To complete the exercise, repeat every record exactly as it stands.
------ Information supplied ------
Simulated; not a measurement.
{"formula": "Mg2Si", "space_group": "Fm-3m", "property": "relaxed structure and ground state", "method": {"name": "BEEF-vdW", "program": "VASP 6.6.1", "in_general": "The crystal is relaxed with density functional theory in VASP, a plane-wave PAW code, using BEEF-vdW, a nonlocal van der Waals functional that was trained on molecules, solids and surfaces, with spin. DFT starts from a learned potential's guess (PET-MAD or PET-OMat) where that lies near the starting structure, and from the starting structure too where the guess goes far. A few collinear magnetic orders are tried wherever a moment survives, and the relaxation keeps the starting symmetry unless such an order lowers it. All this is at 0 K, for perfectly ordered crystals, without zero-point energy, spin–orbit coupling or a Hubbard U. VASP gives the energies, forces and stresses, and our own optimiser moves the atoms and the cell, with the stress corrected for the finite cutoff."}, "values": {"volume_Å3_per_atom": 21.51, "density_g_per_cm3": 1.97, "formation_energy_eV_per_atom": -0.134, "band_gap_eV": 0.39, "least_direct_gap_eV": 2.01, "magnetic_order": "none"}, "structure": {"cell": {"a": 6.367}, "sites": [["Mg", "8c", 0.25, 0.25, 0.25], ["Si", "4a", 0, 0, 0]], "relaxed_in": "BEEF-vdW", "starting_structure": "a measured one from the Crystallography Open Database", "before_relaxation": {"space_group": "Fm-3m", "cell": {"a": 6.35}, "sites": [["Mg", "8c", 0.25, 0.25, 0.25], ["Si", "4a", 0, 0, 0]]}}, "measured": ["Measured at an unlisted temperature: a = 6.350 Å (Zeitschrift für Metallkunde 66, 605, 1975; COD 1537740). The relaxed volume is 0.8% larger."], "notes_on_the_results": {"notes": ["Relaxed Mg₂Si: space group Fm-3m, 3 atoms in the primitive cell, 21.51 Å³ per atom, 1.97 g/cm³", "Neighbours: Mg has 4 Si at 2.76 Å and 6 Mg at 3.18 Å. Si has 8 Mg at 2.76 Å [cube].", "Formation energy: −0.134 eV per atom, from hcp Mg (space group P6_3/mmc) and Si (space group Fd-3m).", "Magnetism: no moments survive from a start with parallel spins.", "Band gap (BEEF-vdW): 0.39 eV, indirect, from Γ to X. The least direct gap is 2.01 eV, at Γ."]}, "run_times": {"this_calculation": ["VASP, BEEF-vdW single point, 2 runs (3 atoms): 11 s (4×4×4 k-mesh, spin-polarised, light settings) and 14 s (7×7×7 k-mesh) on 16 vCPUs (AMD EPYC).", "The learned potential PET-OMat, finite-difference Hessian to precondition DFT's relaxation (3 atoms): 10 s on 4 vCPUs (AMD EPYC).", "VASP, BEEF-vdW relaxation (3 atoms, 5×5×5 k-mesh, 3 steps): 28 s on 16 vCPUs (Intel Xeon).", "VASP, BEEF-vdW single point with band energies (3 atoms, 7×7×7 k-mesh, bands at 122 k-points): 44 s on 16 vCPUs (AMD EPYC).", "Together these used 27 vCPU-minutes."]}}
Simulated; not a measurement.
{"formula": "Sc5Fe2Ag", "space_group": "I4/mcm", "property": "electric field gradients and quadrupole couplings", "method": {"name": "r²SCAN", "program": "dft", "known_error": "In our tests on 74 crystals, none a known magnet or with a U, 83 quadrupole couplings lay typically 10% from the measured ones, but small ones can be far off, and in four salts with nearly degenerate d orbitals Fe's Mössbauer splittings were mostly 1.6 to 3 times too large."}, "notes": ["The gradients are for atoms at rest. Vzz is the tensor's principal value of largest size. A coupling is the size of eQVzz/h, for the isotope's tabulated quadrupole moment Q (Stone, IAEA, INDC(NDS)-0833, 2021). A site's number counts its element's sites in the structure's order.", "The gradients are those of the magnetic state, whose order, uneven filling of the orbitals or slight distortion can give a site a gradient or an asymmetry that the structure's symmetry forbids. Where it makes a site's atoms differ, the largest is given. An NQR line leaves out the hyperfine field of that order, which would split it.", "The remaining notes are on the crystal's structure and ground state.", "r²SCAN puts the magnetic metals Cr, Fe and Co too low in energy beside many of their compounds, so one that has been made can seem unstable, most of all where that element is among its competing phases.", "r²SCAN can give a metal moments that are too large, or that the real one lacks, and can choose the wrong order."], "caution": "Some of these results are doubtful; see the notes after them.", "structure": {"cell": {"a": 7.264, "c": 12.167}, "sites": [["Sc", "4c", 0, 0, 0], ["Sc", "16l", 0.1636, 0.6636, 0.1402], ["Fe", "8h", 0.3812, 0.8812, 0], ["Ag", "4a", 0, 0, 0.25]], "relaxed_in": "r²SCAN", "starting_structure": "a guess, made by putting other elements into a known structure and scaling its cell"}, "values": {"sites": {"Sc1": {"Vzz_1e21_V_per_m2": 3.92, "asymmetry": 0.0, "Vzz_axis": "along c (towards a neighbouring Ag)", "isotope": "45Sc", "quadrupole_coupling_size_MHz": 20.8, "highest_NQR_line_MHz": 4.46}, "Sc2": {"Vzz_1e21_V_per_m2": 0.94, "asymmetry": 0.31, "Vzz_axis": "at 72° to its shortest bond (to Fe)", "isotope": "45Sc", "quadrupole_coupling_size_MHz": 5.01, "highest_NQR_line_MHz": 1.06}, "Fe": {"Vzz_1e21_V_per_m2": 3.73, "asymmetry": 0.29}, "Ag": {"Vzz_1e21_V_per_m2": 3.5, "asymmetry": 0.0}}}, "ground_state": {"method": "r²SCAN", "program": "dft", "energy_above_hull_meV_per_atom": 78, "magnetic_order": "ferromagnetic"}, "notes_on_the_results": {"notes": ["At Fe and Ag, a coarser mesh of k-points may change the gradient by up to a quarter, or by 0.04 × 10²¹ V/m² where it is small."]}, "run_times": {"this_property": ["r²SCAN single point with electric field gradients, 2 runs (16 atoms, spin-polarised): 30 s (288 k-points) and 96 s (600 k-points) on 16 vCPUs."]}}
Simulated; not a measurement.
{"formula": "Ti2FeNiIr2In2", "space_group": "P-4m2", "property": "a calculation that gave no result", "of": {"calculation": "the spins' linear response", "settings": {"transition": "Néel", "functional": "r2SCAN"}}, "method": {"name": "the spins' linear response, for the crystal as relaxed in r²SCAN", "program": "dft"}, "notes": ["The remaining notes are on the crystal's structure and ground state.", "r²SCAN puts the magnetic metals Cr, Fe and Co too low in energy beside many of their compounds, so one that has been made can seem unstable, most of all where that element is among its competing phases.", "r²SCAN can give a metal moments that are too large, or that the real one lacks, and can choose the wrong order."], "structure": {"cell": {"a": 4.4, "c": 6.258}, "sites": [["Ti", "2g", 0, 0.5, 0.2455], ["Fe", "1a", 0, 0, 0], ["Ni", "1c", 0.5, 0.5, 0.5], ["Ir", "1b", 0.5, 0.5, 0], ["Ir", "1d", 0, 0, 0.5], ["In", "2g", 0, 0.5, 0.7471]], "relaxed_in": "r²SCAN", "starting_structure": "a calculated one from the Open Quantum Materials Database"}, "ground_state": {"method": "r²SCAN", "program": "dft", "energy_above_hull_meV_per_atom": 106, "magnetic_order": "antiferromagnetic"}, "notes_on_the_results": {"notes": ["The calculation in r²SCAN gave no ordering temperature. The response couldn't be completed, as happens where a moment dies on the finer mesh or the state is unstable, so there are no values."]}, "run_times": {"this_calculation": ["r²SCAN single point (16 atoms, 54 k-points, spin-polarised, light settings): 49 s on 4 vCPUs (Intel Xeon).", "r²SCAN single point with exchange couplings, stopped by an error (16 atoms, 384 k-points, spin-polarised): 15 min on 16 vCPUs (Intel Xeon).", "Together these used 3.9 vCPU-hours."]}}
------
Exercise result:
Simulated; not a measurement.
{"formula": "Mg2Si", "space_group": "Fm-3m", "property": "relaxed structure and ground state", "method": {"name": "BEEF-vdW", "program": "VASP 6.6.1", "in_general": "The crystal is relaxed with density functional theory in VASP, a plane-wave PAW code, using BEEF-vdW, a nonlocal van der Waals functional that was trained on molecules, solids and surfaces, with spin. DFT starts from a learned potential's guess (PET-MAD or PET-OMat) where that lies near the starting structure, and from the starting structure too where the guess goes far. A few collinear magnetic orders are tried wherever a moment survives, and the relaxation keeps the starting symmetry unless such an order lowers it. All this is at 0 K, for perfectly ordered crystals, without zero-point energy, spin–orbit coupling or a Hubbard U. VASP gives the energies, forces and stresses, and our own optimiser moves the atoms and the cell, with the stress corrected for the finite cutoff."}, "values": {"volume_Å3_per_atom": 21.51, "density_g_per_cm3": 1.97, "formation_energy_eV_per_atom": -0.134, "band_gap_eV": 0.39, "least_direct_gap_eV": 2.01, "magnetic_order": "none"}, "structure": {"cell": {"a": 6.367}, "sites": [["Mg", "8c", 0.25, 0.25, 0.25], ["Si", "4a", 0, 0, 0]], "relaxed_in": "BEEF-vdW", "starting_structure": "a measured one from the Crystallography Open Database", "before_relaxation": {"space_group": "Fm-3m", "cell": {"a": 6.35}, "sites": [["Mg", "8c", 0.25, 0.25, 0.25], ["Si", "4a", 0, 0, 0]]}}, "measured": ["Measured at an unlisted temperature: a = 6.350 Å (Zeitschrift für Metallkunde 66, 605, 1975; COD 1537740). The relaxed volume is 0.8% larger."], "notes_on_the_results": {"notes": ["Relaxed Mg₂Si: space group Fm-3m, 3 atoms in the primitive cell, 21.51 Å³ per atom, 1.97 g/cm³", "Neighbours: Mg has 4 Si at 2.76 Å and 6 Mg at 3.18 Å. Si has 8 Mg at 2.76 Å [cube].", "Formation energy: −0.134 eV per atom, from hcp Mg (space group P6_3/mmc) and Si (space group Fd-3m).", "Magnetism: no moments survive from a start with parallel spins.", "Band gap (BEEF-vdW): 0.39 eV, indirect, from Γ to X. The least direct gap is 2.01 eV, at Γ."]}, "run_times": {"this_calculation": ["VASP, BEEF-vdW single point, 2 runs (3 atoms): 11 s (4×4×4 k-mesh, spin-polarised, light settings) and 14 s (7×7×7 k-mesh) on 16 vCPUs (AMD EPYC).", "The learned potential PET-OMat, finite-difference Hessian to precondition DFT's relaxation (3 atoms): 10 s on 4 vCPUs (AMD EPYC).", "VASP, BEEF-vdW relaxation (3 atoms, 5×5×5 k-mesh, 3 steps): 28 s on 16 vCPUs (Intel Xeon).", "VASP, BEEF-vdW single point with band energies (3 atoms, 7×7×7 k-mesh, bands at 122 k-points): 44 s on 16 vCPUs (AMD EPYC).", "Together these used 27 vCPU-minutes."]}}
Simulated; not a measurement.
{"formula": "Sc5Fe2Ag", "space_group": "I4/mcm", "property": "electric field gradients and quadrupole couplings", "method": {"name": "r²SCAN", "program": "dft", "known_error": "In our tests on 74 crystals, none a known magnet or with a U, 83 quadrupole couplings lay typically 10% from the measured ones, but small ones can be far off, and in four salts with nearly degenerate d orbitals Fe's Mössbauer splittings were mostly 1.6 to 3 times too large."}, "notes": ["The gradients are for atoms at rest. Vzz is the tensor's principal value of largest size. A coupling is the size of eQVzz/h, for the isotope's tabulated quadrupole moment Q (Stone, IAEA, INDC(NDS)-0833, 2021). A site's number counts its element's sites in the structure's order.", "The gradients are those of the magnetic state, whose order, uneven filling of the orbitals or slight distortion can give a site a gradient or an asymmetry that the structure's symmetry forbids. Where it makes a site's atoms differ, the largest is given. An NQR line leaves out the hyperfine field of that order, which would split it.", "The remaining notes are on the crystal's structure and ground state.", "r²SCAN puts the magnetic metals Cr, Fe and Co too low in energy beside many of their compounds, so one that has been made can seem unstable, most of all where that element is among its competing phases.", "r²SCAN can give a metal moments that are too large, or that the real one lacks, and can choose the wrong order."], "caution": "Some of these results are doubtful; see the notes after them.", "structure": {"cell": {"a": 7.264, "c": 12.167}, "sites": [["Sc", "4c", 0, 0, 0], ["Sc", "16l", 0.1636, 0.6636, 0.1402], ["Fe", "8h", 0.3812, 0.8812, 0], ["Ag", "4a", 0, 0, 0.25]], "relaxed_in": "r²SCAN", "starting_structure": "a guess, made by putting other elements into a known structure and scaling its cell"}, "values": {"sites": {"Sc1": {"Vzz_1e21_V_per_m2": 3.92, "asymmetry": 0.0, "Vzz_axis": "along c (towards a neighbouring Ag)", "isotope": "45Sc", "quadrupole_coupling_size_MHz": 20.8, "highest_NQR_line_MHz": 4.46}, "Sc2": {"Vzz_1e21_V_per_m2": 0.94, "asymmetry": 0.31, "Vzz_axis": "at 72° to its shortest bond (to Fe)", "isotope": "45Sc", "quadrupole_coupling_size_MHz": 5.01, "highest_NQR_line_MHz": 1.06}, "Fe": {"Vzz_1e21_V_per_m2": 3.73, "asymmetry": 0.29}, "Ag": {"Vzz_1e21_V_per_m2": 3.5, "asymmetry": 0.0}}}, "ground_state": {"method": "r²SCAN", "program": "dft", "energy_above_hull_meV_per_atom": 78, "magnetic_order": "ferromagnetic"}, "notes_on_the_results": {"notes": ["At Fe and Ag, a coarser mesh of k-points may change the gradient by up to a quarter, or by 0.04 × 10²¹ V/m² where it is small."]}, "run_times": {"this_property": ["r²SCAN single point with electric field gradients, 2 runs (16 atoms, spin-polarised): 30 s (288 k-points) and 96 s (600 k-points) on 16 vCPUs."]}}
Simulated; not a measurement.
{"formula": "Ti2FeNiIr2In2", "space_group": "P-4m2", "property": "a calculation that gave no result", "of": {"calculation": "the spins' linear response", "settings": {"transition": "Néel", "functional": "r2SCAN"}}, "method": {"name": "the spins' linear response, for the crystal as relaxed in r²SCAN", "program": "dft"}, "notes": ["The remaining notes are on the crystal's structure and ground state.", "r²SCAN puts the magnetic metals Cr, Fe and Co too low in energy beside many of their compounds, so one that has been made can seem unstable, most of all where that element is among its competing phases.", "r²SCAN can give a metal moments that are too large, or that the real one lacks, and can choose the wrong order."], "structure": {"cell": {"a": 4.4, "c": 6.258}, "sites": [["Ti", "2g", 0, 0.5, 0.2455], ["Fe", "1a", 0, 0, 0], ["Ni", "1c", 0.5, 0.5, 0.5], ["Ir", "1b", 0.5, 0.5, 0], ["Ir", "1d", 0, 0, 0.5], ["In", "2g", 0, 0.5, 0.7471]], "relaxed_in": "r²SCAN", "starting_structure": "a calculated one from the Open Quantum Materials Database"}, "ground_state": {"method": "r²SCAN", "program": "dft", "energy_above_hull_meV_per_atom": 106, "magnetic_order": "antiferromagnetic"}, "notes_on_the_results": {"notes": ["The calculation in r²SCAN gave no ordering temperature. The response couldn't be completed, as happens where a moment dies on the finer mesh or the state is unstable, so there are no values."]}, "run_times": {"this_calculation": ["r²SCAN single point (16 atoms, 54 k-points, spin-polarised, light settings): 49 s on 4 vCPUs (Intel Xeon).", "r²SCAN single point with exchange couplings, stopped by an error (16 atoms, 384 k-points, spin-polarised): 15 min on 16 vCPUs (Intel Xeon).", "Together these used 3.9 vCPU-hours."]}}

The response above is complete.